Real-Time Motion Detection Using Dynamic Mode Decomposition
Marco Mignacca, Simone Brugiapaglia, Jason J. Bramburger
TL;DR
This paper introduces a real-time motion-detection method for streaming video grounded in Dynamic Mode Decomposition (DMD). By applying windowed, compressed DMD and monitoring the spectrum of continuous-time eigenvalues $\omega_m = \log(\lambda_m)/h$, the method detects motion as sharp changes in the average spectrum within successive windows, followed by background/foreground separation using DMD modes. The approach is validated on a curated security-footage-like dataset and benchmark videos, with performance quantified by ROC curves (mean AUC $\approx 0.99$) and a threshold-optimization framework incorporating a weighted error metric and a variant of $k$-fold cross-validation. The work demonstrates a simple, fast, dynamical-systems–theory–driven alternative to neural networks for motion detection, capable of isolating foreground motion in real time while highlighting the need for context-specific threshold tuning. Key limitations include potential insensitivity to very slow movement and short-lived spikes, but the method offers a transparent, implementable framework with open-source code for reproducibility.
Abstract
Dynamic Mode Decomposition (DMD) is a numerical method that seeks to fit timeseries data to a linear dynamical system. In doing so, DMD decomposes dynamic data into spatially coherent modes that evolve in time according to exponential growth/decay or with a fixed frequency of oscillation. A prolific application of DMD has been to video, where one interprets the high-dimensional pixel space evolving through time as the video plays.
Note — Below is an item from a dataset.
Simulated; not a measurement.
{"material": "Mn in hcp Co at 850 K", "family": "solutes at the grain boundaries of liners, plugs and other chip metals", "design": {"metal": "hcp Co", "solute": "Mn", "kelvin": 850}, "subject": "A solute's segregation to high-angle grain boundaries of a metal", "method": "The DFT code: r²SCAN with PAW at 420 eV and Gaussian smearing of 0.2 eV, extrapolated to none, with spin where the host is Co, and a starting spin on solutes that may keep one. One solute lies in a crystal of 96 to 128 atoms, or at one of three high-angle boundaries in a periodic bicrystal of 80 to 112. The learned potential PET-OMat (or PET-MAD, for Ti, and for O and F in Co, Mo and W) picks up to four sites at each, and DFT relaxes them. The boundaries' widths, the harmonic vibrations and the thermal expansion come from such a potential. White and Coghlan's isotherm combines the sites. Each energy is corrected, from DFT's stress, for the strain that the cell would release if the grain could swell or the boundary widen. The boundary's stiffness is the potential's.", "check_against_measurements": {"summary": "No usable free energy of one solute was found measured in any of these metals, so the checks are on others. On fourteen pairs in Cu, Ni, Al, Pt and Nb, the change between two solutes was 0.28 eV off, against 0.46 for predicting no change, and on ten in Fe it was 0.55 against 0.35, mostly since P and S were 1.1 and 0.7 eV too strong, with nearly every large change in the right direction. The measured values were about 0.6 of ours, so the error grows with the strength. Four pairs in hcp metals were checked, which is too few for a verdict. Ca and Y in Mg (−0.37 and −0.25 eV) were near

In this work, we propose a simple and interpretable motion detection algorithm for streaming video data rooted in DMD. Our method leverages the fact that there exists a correspondence between the evolution of important video features, such as foreground motion, and the eigenvalues of the matrix which results from applying DMD to segments of video. We apply the method to a database of test videos which emulate security footage under varying realistic conditions. Effectiveness is analyzed using receiver operating characteristic curves, while we use cross-validation to optimize the threshold parameter that identifies movement.